**Directions**
Going through the data below, copy out each line where the word "machine" shows up.

**Saved data entries**

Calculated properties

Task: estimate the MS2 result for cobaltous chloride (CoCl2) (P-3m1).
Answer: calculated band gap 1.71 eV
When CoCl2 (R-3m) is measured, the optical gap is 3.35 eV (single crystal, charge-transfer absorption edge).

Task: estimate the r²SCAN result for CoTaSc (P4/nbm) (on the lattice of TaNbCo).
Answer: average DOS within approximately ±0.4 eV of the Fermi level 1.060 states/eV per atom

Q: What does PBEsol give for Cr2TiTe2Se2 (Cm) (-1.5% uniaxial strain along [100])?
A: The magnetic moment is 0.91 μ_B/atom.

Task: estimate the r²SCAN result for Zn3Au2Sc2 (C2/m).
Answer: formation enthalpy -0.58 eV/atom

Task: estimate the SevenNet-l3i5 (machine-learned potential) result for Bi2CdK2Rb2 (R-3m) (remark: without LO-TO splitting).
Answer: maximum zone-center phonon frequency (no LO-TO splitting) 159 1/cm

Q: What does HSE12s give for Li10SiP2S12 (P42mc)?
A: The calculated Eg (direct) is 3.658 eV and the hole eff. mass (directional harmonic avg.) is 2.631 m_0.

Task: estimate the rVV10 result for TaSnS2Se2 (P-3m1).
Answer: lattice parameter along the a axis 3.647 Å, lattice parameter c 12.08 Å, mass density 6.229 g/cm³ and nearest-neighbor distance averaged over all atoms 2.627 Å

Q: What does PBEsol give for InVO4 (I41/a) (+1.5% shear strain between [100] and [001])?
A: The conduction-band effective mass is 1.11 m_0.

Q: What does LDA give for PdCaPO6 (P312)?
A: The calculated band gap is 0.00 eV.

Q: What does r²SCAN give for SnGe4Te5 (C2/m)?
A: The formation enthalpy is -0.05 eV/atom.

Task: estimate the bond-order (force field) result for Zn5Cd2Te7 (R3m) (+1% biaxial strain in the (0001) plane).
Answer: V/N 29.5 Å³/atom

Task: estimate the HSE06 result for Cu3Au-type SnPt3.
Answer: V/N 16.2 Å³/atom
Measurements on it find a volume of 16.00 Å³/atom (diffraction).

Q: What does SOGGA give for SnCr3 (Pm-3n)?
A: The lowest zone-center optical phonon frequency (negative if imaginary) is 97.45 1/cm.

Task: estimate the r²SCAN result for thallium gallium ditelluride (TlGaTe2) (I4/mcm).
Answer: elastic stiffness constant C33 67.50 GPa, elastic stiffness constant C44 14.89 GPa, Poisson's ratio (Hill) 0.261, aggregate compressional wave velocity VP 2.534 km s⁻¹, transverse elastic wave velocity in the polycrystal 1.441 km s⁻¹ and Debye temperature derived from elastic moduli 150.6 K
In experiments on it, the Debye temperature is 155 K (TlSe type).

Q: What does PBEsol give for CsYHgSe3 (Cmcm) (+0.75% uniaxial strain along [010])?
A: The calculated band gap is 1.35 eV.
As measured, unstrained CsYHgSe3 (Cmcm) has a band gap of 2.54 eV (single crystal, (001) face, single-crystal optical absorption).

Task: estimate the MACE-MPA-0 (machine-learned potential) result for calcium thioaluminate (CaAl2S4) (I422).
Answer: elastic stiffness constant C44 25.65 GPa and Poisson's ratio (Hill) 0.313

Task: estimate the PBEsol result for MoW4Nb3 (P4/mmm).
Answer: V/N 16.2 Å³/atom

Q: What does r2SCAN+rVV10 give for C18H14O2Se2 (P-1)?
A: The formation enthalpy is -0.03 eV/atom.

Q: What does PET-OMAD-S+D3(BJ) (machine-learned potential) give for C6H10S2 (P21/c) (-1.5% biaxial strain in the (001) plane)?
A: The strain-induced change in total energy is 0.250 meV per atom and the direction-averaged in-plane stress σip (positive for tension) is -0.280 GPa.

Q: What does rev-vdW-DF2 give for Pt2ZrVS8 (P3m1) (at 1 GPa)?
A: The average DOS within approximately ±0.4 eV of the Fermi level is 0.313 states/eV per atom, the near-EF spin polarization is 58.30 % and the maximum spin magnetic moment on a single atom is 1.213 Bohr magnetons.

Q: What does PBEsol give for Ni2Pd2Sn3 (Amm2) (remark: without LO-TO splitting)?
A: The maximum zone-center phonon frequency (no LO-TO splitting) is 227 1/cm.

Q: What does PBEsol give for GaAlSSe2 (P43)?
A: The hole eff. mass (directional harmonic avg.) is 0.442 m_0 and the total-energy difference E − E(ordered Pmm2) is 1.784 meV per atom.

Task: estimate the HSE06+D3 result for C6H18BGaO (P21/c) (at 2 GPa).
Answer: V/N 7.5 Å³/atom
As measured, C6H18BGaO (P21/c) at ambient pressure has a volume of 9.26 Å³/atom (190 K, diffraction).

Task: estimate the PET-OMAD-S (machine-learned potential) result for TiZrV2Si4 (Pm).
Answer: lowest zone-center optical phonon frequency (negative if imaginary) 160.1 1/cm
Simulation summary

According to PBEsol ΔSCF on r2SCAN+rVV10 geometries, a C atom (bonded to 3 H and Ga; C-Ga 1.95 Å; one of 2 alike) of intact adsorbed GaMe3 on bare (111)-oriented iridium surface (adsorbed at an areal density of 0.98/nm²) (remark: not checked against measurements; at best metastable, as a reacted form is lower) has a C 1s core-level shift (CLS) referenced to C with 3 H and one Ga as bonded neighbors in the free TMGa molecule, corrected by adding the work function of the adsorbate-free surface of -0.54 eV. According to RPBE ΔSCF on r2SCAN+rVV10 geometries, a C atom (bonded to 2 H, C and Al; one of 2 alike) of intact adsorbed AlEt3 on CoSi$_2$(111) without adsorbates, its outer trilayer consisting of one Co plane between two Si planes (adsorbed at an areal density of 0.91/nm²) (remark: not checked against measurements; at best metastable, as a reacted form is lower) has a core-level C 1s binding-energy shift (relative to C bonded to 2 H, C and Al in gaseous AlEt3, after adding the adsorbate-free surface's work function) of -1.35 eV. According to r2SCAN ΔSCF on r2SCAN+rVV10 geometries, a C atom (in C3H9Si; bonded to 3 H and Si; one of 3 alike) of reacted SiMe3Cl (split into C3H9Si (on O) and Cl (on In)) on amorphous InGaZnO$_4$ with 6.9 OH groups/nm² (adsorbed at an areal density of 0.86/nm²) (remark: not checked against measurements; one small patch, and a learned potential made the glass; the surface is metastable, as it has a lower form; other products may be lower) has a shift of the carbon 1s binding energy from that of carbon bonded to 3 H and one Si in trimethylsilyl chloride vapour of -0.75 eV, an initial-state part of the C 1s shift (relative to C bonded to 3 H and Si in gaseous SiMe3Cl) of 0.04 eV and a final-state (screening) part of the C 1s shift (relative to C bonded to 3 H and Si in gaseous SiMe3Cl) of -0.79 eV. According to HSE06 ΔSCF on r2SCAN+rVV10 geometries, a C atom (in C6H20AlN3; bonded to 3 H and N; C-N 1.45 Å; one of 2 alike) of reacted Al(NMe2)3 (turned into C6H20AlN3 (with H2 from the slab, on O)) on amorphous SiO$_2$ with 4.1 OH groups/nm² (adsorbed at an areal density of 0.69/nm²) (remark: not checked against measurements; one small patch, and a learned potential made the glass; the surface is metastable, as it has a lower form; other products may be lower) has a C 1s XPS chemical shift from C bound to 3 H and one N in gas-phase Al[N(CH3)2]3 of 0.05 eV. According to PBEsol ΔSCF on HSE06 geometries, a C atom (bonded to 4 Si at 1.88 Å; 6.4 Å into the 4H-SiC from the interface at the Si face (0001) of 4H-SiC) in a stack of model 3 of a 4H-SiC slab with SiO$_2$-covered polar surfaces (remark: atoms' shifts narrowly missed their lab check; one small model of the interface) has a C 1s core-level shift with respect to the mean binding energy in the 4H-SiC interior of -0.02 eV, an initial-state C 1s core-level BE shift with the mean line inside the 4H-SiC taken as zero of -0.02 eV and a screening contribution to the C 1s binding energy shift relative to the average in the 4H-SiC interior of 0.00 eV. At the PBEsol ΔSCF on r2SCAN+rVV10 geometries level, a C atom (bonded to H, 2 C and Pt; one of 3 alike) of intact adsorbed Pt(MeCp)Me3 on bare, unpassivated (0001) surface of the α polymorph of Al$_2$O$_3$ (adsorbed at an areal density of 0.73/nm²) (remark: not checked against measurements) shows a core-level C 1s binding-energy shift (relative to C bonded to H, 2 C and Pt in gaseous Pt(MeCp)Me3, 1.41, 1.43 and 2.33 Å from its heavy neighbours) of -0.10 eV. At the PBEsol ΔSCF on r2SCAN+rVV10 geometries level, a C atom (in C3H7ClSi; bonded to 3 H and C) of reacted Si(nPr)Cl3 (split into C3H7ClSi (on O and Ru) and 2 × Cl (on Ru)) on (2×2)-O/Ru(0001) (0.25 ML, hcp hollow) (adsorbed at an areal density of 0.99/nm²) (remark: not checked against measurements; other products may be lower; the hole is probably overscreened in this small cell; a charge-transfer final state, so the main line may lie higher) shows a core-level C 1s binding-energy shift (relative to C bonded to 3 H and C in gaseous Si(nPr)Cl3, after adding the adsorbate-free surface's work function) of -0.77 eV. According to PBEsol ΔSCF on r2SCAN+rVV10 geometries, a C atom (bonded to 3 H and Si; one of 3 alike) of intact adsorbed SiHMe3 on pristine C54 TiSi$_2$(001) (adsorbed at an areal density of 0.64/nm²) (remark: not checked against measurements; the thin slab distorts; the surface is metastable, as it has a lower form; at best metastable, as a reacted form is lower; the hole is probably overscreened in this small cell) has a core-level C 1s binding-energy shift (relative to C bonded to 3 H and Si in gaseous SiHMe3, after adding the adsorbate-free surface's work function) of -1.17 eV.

**Finished exercise**
Task: estimate the SevenNet-l3i5 (machine-learned potential) result for Bi2CdK2Rb2 (R-3m) (remark: without LO-TO splitting).
Task: estimate the MACE-MPA-0 (machine-learned potential) result for calcium thioaluminate (CaAl2S4) (I422).
Q: What does PET-OMAD-S+D3(BJ) (machine-learned potential) give for C6H10S2 (P21/c) (-1.5% biaxial strain in the (001) plane)?
Task: estimate the PET-OMAD-S (machine-learned potential) result for TiZrV2Si4 (Pm).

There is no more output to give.